= Extract =
The holiday industry in the United States is a multi-billion dollar business. In 2016, U.S. consumers spent $655.8 billion dollars between Black Friday and Christmas Eve and the average household budget for holiday gifts came in at approximately $588.90.1 Given the volume of consumer spending devoted to holiday cheer, most companies aim to capture a slice of the proverbial fruitcake. Occasionally, this battle for profit can pit companies against one another, leading to less-than-cheerful legal showdowns. One case in particular comes down to a battle over a quintessential figure of holiday productivity: the elf.
Most people are familiar with the iconic “Elf on the Shelf” figurine that has embedded itself into the hearts, minds and homes of families across the country and globe. The 8.5 inch elf figurine, dressed in a red suit reminiscent of Chris Cringle’s, is accompanied by a book that describes the character’s origins. The story goes that Santa was in desperate need of scouts to help track individuals for the naughty and nice lists throughout the year. Santa sent these elves to each family to watch over the children and report back to the North Pole at night. The elves pass along each child’s Christmas list and tell Santa whether they behaved nicely or poorly that day. Many parents have spent their evenings creating amusing (and often elaborate) scenes for the elves. In the morning, children wake up believing their elf really did travel to the North Pole and happened to fall into a little mischief on the return journey.
Since its inception in 2005, 11 million copies of the book and its accompanying figurine have been sold. The elf creators, CCA and B, LLC (“CCAB”), believed they had a winning idea from the start and judiciously secured copyright protection for the elf doll and the sitting elf image depicted on the cover of the book (an elf in a red Santa suit sitting on a shelf). CCAB also obtained registered trademarks for the word mark “Elf on the Shelf,” the sitting elf image and the logo on the cover of the book. Considering its popularity and prevalence in homes around the United States, it can sometimes feel as though the elf is displacing Santa himself as the new icon of Christmas cheer.
While many parents bring a great deal of creativity to their elaborate elf dioramas, there are many others who find the nightly routine of devising a new hiding spot or position for their elf a laborious and mentally taxing chore. Some of these parents have sought comedic relief to their elf-induced exasperation by giving their elves broken limbs, even putting them in comas, to cut down on the number of times they need to move their elf. With so many sarcastic and satiric displays circulating online, it was only a matter of time before someone decided to put an R-rated twist on an otherwise wholesome tradition. Enter Horace the Elf. Horace’s creators, F & W Media, Inc. (“FW”), took notice of the elf mania and saw an opportunity for an adult-themed parody, partially fueled by the parental divide over the encumbrances of elf-induced activities. Horace the Elf is described as the elf “off the Shelf.” In his origin story, the first-person narrative describes how Horace took the “shelf gig” as an opportunity to leave his parent’s basement for the first time in a couple of hundred years. After receiving a “lousy” first name from his family, he decides he isn’t going to play the good little elf role any longer. Instead, he’s going to devote his evenings to more mature activities, like imbibing spiked eggnog, attempting to woo Barbie, and pursuing other pleasures rated “mature” for adult audiences.

= Exercise instructions =
1/ Do these statements agree with the text about the elf figurines? Answer yes or no for each and quote the deciding words: (a) The "Elf on the Shelf" figurine wears a green suit. (b) CCAB obtained a registered trademark for the logo on the cover of the book. (c) Horace took the "shelf gig" after already living away from his parent's basement for a couple of hundred years.
2/ According to the text about the elf figurines, which company created Horace the Elf?

= Data provided =
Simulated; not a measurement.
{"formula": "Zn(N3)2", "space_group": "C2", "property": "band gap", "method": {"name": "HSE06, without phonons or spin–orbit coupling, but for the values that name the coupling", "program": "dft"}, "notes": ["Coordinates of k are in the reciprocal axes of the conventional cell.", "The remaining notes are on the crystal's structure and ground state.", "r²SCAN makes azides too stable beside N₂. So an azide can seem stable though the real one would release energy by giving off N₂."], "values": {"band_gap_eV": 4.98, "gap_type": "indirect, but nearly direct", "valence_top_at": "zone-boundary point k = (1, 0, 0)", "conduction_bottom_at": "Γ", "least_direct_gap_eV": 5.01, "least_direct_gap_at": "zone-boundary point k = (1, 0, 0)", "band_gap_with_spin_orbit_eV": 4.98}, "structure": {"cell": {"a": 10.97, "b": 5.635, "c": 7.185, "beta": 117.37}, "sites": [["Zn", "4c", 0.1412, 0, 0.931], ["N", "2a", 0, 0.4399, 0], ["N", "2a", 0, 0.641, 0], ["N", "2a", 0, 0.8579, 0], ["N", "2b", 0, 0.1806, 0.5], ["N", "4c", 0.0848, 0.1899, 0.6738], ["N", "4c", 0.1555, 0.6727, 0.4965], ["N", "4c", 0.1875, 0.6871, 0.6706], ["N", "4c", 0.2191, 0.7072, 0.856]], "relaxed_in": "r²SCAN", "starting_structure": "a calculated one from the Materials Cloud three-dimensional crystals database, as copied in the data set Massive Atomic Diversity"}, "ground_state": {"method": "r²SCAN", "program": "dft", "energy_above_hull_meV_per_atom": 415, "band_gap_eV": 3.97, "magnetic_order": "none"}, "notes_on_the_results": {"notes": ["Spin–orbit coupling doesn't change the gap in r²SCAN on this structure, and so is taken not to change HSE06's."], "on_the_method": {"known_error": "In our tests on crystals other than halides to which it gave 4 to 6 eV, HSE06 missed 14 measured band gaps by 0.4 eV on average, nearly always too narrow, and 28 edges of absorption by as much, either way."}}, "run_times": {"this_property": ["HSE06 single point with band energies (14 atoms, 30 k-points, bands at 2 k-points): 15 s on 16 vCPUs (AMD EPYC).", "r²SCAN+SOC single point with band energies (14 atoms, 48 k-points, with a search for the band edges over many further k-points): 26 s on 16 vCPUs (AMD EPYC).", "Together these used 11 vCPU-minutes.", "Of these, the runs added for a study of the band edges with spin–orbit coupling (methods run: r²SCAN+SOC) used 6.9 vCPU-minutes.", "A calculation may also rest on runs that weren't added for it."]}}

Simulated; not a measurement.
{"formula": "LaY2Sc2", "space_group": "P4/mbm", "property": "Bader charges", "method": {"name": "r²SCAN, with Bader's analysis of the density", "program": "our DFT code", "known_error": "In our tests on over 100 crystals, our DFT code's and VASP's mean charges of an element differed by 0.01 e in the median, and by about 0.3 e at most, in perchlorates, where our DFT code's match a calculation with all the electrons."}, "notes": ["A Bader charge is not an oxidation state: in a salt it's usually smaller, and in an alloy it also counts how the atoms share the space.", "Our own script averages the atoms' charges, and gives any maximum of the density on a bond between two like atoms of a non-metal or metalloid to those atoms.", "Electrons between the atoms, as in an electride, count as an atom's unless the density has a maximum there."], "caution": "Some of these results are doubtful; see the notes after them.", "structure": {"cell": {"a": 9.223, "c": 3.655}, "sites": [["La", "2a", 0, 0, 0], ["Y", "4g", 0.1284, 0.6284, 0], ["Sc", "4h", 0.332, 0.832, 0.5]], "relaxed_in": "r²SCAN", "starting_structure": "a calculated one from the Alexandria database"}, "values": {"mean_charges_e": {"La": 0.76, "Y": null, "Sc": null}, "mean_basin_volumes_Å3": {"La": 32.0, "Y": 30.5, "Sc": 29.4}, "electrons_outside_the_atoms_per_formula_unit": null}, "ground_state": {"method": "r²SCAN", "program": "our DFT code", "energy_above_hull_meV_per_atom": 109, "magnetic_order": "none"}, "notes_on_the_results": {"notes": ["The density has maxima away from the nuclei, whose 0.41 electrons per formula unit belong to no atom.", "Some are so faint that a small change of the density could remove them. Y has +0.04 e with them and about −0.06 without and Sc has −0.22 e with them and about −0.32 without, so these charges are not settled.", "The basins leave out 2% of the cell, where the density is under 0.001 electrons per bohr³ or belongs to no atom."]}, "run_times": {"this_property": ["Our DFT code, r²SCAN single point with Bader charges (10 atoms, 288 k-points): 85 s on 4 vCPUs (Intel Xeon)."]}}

= Solutions to the tasks =
1/ (a) No: "dressed in a red suit". (b) Yes: "CCAB also obtained registered trademarks for the word mark “Elf on the Shelf,” the sitting elf image and the logo on the cover of the book." (c) No: "as an opportunity to leave his parent’s basement for the first time in a couple of hundred years".

2/ F & W Media, Inc. (“FW”).